= Excerpt to read =
_ _ _ _ _ _ _

Familiar idioms in Perl, Python, JavaScript, and C#

When I started working on the elmcity project, I planned to use my language of choice in recent years: Python. But early on, IronPython wasn’t fully supported on Azure, so I switched to C#. Later, when IronPython became fully supported, there was really no point in switching my core roles (worker and web) to it, so I’ve proceeded in a hybrid mode. The core roles are written in C#, and a variety of auxiliary pieces are written in IronPython.

Meanwhile, I’ve been creating other auxiliary pieces in JavaScript, as will happen with any web project. The other day, at the request of a calendar curator, I used JavaScript to prototype a tag summarizer. This was so useful that I decided to make it a new feature of the service. The C# version was so strikingly similar to the JavaScript version that I just had to set them side by side for comparison:

JavaScript C#
var tagdict = new Object();

for ( i = 0; i < obj.length; i++ )
  {
  var evt = obj[i];
  if ( evt["categories"] != undefined)
    {
    var tags = evt["categories"].split(',');
    for (j = 0; j < tags.length; j++ )
      {
      var tag = tags[j];
      if ( tagdict[tag] != undefined )
        tagdict[tag]++;
      else
        tagdict[tag] = 1;
      }
    }
  }
var tagdict = new Dictionary();

foreach (var evt in es.events)
  {

  if (evt.categories != null)
    {
    var tags = evt.categories.Split(',');
    foreach (var tag in tags)
      {

      if (tagdict.ContainsKey(tag))
        tagdict[tag]++;
      else
        tagdict[tag] = 1;
      }
    }
  }
var sorted_keys = [];

for ( var tag in tagdict )
  sorted_keys.push(tag);

sorted_keys.sort(function(a,b) 
 { return tagdict[b] - tagdict[a] });
var sorted_keys = new List();

foreach (var tag in tagdict.Keys)

_ _ _ _ _ _ _

According to the article on familiar idioms in Perl, Python, JavaScript, and C#, why did its writer switch to C# for the elmcity project after planning to use Python? Reply in one sentence.

_ _ _ _ _ _ _

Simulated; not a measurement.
{"formula": "MgPaPuO6", "space_group": "P-31c", "property": "effective masses", "method": {"name": "r²SCAN without spin–orbit coupling or phonons, as the bare bands' conductivity masses, averaged over each edge's carriers at 300 K", "program": "The DFT code and BoltzTraP2 26.3.1"}, "notes": ["A carrier's mass is the harmonic mean over directions.", "The distance to the next band is the least at one k-point, among the states within 0.1 eV of the edge.", "A density-of-states mass is that of one band with both spins which would hold as many carriers.", "The moments are held in their order, which a real crystal may have lost at 300 K. Another order, even of nearly the same energy, can halve or double a heavy mass.", "Values are capped at 50 mₑ. A heavier mass is only rough, and the interpolation's noise can make it far too light.", "In reality an actinide's 5f bands are much changed by spin–orbit coupling and by correlation, which are left out, so the figures for any edge that is made of them are only a rough guide.", "The remaining notes are on the crystal's structure and ground state.", "Few compounds of Pa have been made, so a missing competing phase is likelier than usual.", "A partly filled 5f shell has several states in r²SCAN, and a calculation can end in one that is up to 0.1 eV per atom above the lowest, with another gap and another ranking of the magnetic orders.", "r²SCAN puts the filled 5f levels of plutonium too high and the empty ones too low, so the real gap may be much wider than r²SCAN's, as it was by 1.5 to 2 eV in our tests of three dioxides.", "r²SCAN can choose the wrong magnetic order, or give one to a crystal that really has none."], "caution": "Some of these results are doubtful; see the notes after them.", "structure": {"cell": {"a": 5.372, "c": 9.643}, "sites": [["Mg", "2c", "1/3", "2/3", 0.25], ["Pa", "2b", 0, 0, 0], ["Pu", "2d", "2/3", "1/3", 0.25], ["O", "12i", 0.004, 0.3365, 0.1316]], "relaxed_in": "r²SCAN", "starting_structure": "a calculated one from the Alexandria database"}, "values": {"electron_mass_mₑ": "over 50", "electron_masses_by_direction_mₑ": {"in the ab plane": "over 50", "along c": "over 50"}, "electron_density_of_states_mass_mₑ": 37, "effective_density_of_conduction_states_at_300_K_per_cm3": 5.7e+21, "conduction_bottom_at": "M", "distance_to_the_next_conduction_band_of_its_spin_eV": 0.0, "distance_to_the_conduction_bottom_of_the_other_spin_eV": 0.36, "hole_mass_mₑ": 4.5, "hole_masses_by_direction_mₑ": {"in the ab plane": 5.0, "along c": 3.8}, "hole_density_of_states_mass_mₑ": 4.0, "effective_density_of_valence_states_at_300_K_per_cm3": 2e+20, "valence_top_at": "Γ", "distance_to_the_next_valence_band_of_its_spin_eV": 0.0, "distance_to_the_valence_top_of_the_other_spin_eV": 0.37}, "ground_state": {"method": "r²SCAN", "program": "dft", "energy_above_hull_meV_per_atom": 80, "magnetic_order": "ferromagnetic"}, "notes_on_the_results": {"notes": ["The conduction band comes within 0.02 eV of its bottom at Γ too.", "Electrons, whose edge lies at M: 440 mₑ in the ab plane and 1400 along c, with a harmonic mean of 570. Their band comes within 0.02 eV of that edge at Γ, where the gap counts as direct. Their density-of-states mass, that of one band with both spins which would hold as many carriers as all their valleys do, is 37.3 mₑ. At the edge's own wavevector, the next band of its spin lies 0.01 eV higher. Among the states within 0.1 eV of the edge, that vertical distance falls to zero. The other spin's edge lies about 0.36 eV higher.", "Two bands of one spin meet at the valence top, to within 5 meV.", "HSE06 puts a band edge in another valley, so the masses may differ from these.", "The gap of these bands, 1.26 eV, is well under HSE06's, 2.66, so their edges may be other states than the real ones, or have other shapes.", "The remaining notes are on the crystal's structure and ground state.", "The ground state's moments on plutonium are the spins alone, without the orbital moments that spin–orbit coupling brings. The real moments on plutonium, and their order, may be quite different, or they may vanish."], "on_the_method": {"known_error": "We have no test on magnets or on bands as narrow as its electrons' and holes', whose masses depend strongly on the functional, and whose real carriers often hop as small polarons."}}, "run_times": {"this_property": ["r²SCAN single point with band energies, 5 runs (18 atoms, 180 k-points, spin-polarised): from 3.8 min (bands at 65 k-points) to 7.1 min (bands at 320 k-points) on 16 vCPUs (Intel Xeon), summing to 28 min.", "BoltzTraP2, band interpolation and Boltzmann transport (18 atoms, 14 bands, 594 irreducible k-points): 9 s on 4 vCPUs (AMD EPYC).", "Together these used 7.6 vCPU-hours."]}}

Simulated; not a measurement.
{"formula": "Cs2RbPdF6", "space_group": "I4/mmm", "property": "effective masses", "method": {"name": "r²SCAN without spin–orbit coupling or phonons, as the bare bands' conductivity masses, averaged over each edge's carriers at 300 K", "program": "The DFT code and BoltzTraP2 26.3.1"}, "notes": ["A carrier's mass is the harmonic mean over directions.", "The distance to the next band is the least at one k-point, among the states within 0.1 eV of the edge.", "The masses are averaged over magnetic domains.", "The moments are held in their order, which a real crystal may have lost at 300 K. Another order, even of nearly the same energy, can halve or double a heavy mass.", "Values are capped at 50 mₑ. A heavier mass is only rough, and the interpolation's noise can make it far too light.", "The remaining notes are on the crystal's structure and ground state.", "r²SCAN can choose the wrong magnetic order, or give one to a crystal that really has none."], "caution": "Some of these results are doubtful; see the notes after them.", "structure": {"cell": {"a": 6.497, "c": 9.636}, "sites": [["Cs", "4d", 0, 0.5, 0.25], ["Rb", "2a", 0, 0, 0], ["Pd", "2b", 0, 0, 0.5], ["F", "4e", 0, 0, 0.2737], ["F", "8h", 0.2864, 0.2864, 0]], "relaxed_in": "r²SCAN", "starting_structure": "a calculated one from the Materials Project"}, "values": {"electron_mass_mₑ": "over 50", "electron_masses_by_direction_mₑ": {"in the ab plane": 36, "along c": "over 50"}, "electron_density_of_states_mass_mₑ": 17, "effective_density_of_conduction_states_at_300_K_per_cm3": 1.8e+21, "distance_to_the_next_conduction_band_of_its_spin_eV": 0.5, "hole_mass_mₑ": "over 50", "hole_masses_by_direction_mₑ": {"in the ab plane": "over 50", "along c": "over 50"}, "hole_density_of_states_mass_mₑ": 27, "effective_density_of_valence_states_at_300_K_per_cm3": 3.5e+21, "distance_to_the_next_valence_band_of_its_spin_eV": 1.19}, "ground_state": {"method": "r²SCAN", "program": "dft", "energy_above_hull_meV_per_atom": 3, "magnetic_order": "antiferromagnetic"}, "notes_on_the_results": {"notes": ["Electrons: 36.5 mₑ in the ab plane and over 3300 along c, with a harmonic mean of 54. Their density-of-states mass, with all bands and valleys, is 17.0 mₑ. At the edge's own wavevector, the next band of its spin lies 0.57 eV higher. Among the states within 0.1 eV of the edge, that vertical distance falls to about 0.50 eV.", "Holes: 420 mₑ in the ab plane and 130 along c, with a harmonic mean of 240. Their density-of-states mass, with all bands and valleys, is 26.9 mₑ. At the edge's own wavevector, the next band of its spin lies 1.23 eV lower. Among the states within 0.1 eV of the edge, that vertical distance falls to about 1.19 eV.", "The gap of these bands, 1.16 eV, is well under HSE06's, 2.93, so their edges may be other states than the real ones, or have other shapes.", "The magnetic cell is twice as large as the crystal's primitive cell. That folds the bands, so the next band can be the same one, brought from another wavevector.", "A check of the slopes at some points suggests that the interpolation makes the holes about 9% too heavy.", "The remaining notes are on the crystal's structure and ground state.", "Learned potentials relaxed some other structures of this formula and put them higher, and DFT didn't calculate them, so one may still be lower.", "Without a U, the gap in r²SCAN of a compound with moments on an open d shell can be several times too narrow."], "on_the_method": {"known_error": "We have no test on magnets or on bands as narrow as its electrons' and holes', whose masses depend strongly on the functional, and whose real carriers often hop as small polarons."}}, "run_times": {"this_property": ["r²SCAN single point with band energies, 5 runs (20 atoms, 108 k-points, spin-polarised): from 21 s (bands at 1 k-point) to 3.4 min (bands at 320 k-points) on 16 vCPUs (Intel Xeon), summing to 7.5 min.", "BoltzTraP2, band interpolation and Boltzmann transport (20 atoms, 4 bands, 51 irreducible k-points): 2 s on 4 vCPUs (AMD EPYC).", "Together these used 2.0 vCPU-hours."]}}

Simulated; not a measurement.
{"formula": "MgAu5Zn", "space_group": "P4/mmm", "property": "relaxed structure and formation energy", "method": {"name": "r²SCAN", "program": "dft", "known_error": "On alloys and other crystals with few anions or none in our tests, it missed measured formation enthalpies by 0.05 eV per atom and volumes by 1.5% on average. Its competing phases and elements may have used any of our builds. Put on one zero, their energies agreed within 0.13 meV per atom in nine of ten, but about one magnetic run in fifty ended in another state."}, "notes": ["A learned potential took the relaxation's first steps, and DFT finished it. No distortion of lower symmetry was looked for, except any that an order of spins or orbitals brings, so the crystal may be unstable against one.", "The values with spin–orbit coupling rest on a further run, with no atom moved. All the others leave it out.", "The hull is built from a list of measured and predicted phases of these elements, in the same method. Most of those were relaxed by a learned potential and then loosely by DFT, which in a few left the potential's cell as it was.", "In our tests the cohesive energies of 22 transition metals missed by 0.4 eV per atom on average, and a compound carries its elements' errors in proportion.", "The states at the Fermi level are averaged over about 0.1 eV.", "A label such as Au1 counts that element's sites, in the structure's order.", "The formation energy is relative to hcp Mg, fcc Au and hcp Zn.", "Our list of phases has no other structure of this formula, so none was compared."], "values": {"formation_energy_eV_per_atom": -0.282, "energy_above_hull_meV_per_atom": 27, "cohesive_energy_eV_per_atom": 3.18, "band_gap_eV": 0.0, "states_at_fermi_level_per_eV_per_atom": 0.29, "unenhanced_sommerfeld_coefficient_mJ_per_K2_per_mol_of_atoms": 0.69, "density_g_per_cm3": 14.41, "volume_Å3_per_atom": 17.69, "magnetic_order": "none", "formation_energy_with_spin_orbit_eV_per_atom": -0.285, "band_gap_with_spin_orbit_eV": 0.0, "states_at_fermi_level_with_spin_orbit_per_eV_per_atom": 0.3, "dimensions_of_bonding": 3, "is_polar": false, "nearest_neighbours_Å": {"Au–Zn": 2.61, "Au–Au": 2.89, "Mg–Au": 2.89}, "neighbours": {"Mg": "12 Au (8 at 2.89 and 4 at 2.94 Å) [cuboctahedron]", "Au1": "8 Au at 2.89 Å and 4 Mg at 2.94 Å [cuboctahedron]", "Au2": "2 Zn at 2.61 Å (106° apart), 2 Mg at 2.89 Å and 7 Au (2 at 2.89, 4 at 2.94 and 1 at 3.14 Å)", "Zn": "8 Au at 2.61 Å [cube]"}, "lowest_mixture_of_other_formulas": [{"formula": "Mg3Au10", "space_group": "P6_3/m", "share_of_atoms": 0.619, "formation_energy_eV_per_atom": -0.382, "structure_is_by_analogy": true}, {"formula": "Au5Zn3", "space_group": "Ibam", "share_of_atoms": 0.381, "formation_energy_eV_per_atom": -0.192, "structure_is_from": "the Materials Project"}], "energy_above_that_mixture_meV_per_atom": 27}, "structure": {"cell": {"a": 4.163, "c": 7.143}, "sites": [["Mg", "1a", 0, 0, 0], ["Au", "1c", 0.5, 0.5, 0], ["Au", "4i", 0, 0.5, 0.2804], ["Zn", "1d", 0.5, 0.5, 0.5]], "relaxed_in": "r²SCAN", "before_relaxation": {"source": "a calculated one from the Alexandria database", "space_group": "P4/mmm", "cell": {"a": 4.215, "c": 7.223}, "sites": [["Mg", "1a", 0, 0, 0], ["Au", "1c", 0.5, 0.5, 0], ["Au", "4i", 0, 0.5, 0.2799], ["Zn", "1d", 0.5, 0.5, 0.5]]}}, "notes_on_the_results": {"notes": ["No lower state came from starting with parallel spins."]}, "run_times": {"relaxation_and_ground_state": ["The learned potential PET-MAD, first guess at the structure, which DFT may not use (7 atoms): 13 s on 4 vCPUs (AMD EPYC).", "r²SCAN single point, 5 runs (7 atoms): from 7 s (294 k-points, light settings) to 14 s (720 k-points) on 4 vCPUs (AMD EPYC), summing to 52 s.", "r²SCAN relaxation (7 atoms, 294 k-points, 6 steps): 16 s on 4 vCPUs (AMD EPYC).", "r²SCAN relaxation (7 atoms, 720 k-points, 6 steps): 12 s on 16 vCPUs (AMD EPYC).", "r²SCAN single point with band energies (7 atoms, 384 k-points, bands at 186 k-points): 16 s on 4 vCPUs (AMD EPYC).", "r²SCAN single point with density of states (7 atoms, 144 k-points, 1,152-point k-mesh for the density of states): 14 s on 4 vCPUs (AMD EPYC).", "r²SCAN+SOC single point with density of states (7 atoms, 144 k-points, 1,152-point k-mesh for the density of states): 18 s on 16 vCPUs (AMD EPYC).", "Together these used 15 vCPU-minutes."]}}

_ _ _ _ _ _ _

= Answer box =
The writer switched to C# because, early on, IronPython wasn't fully supported on Azure.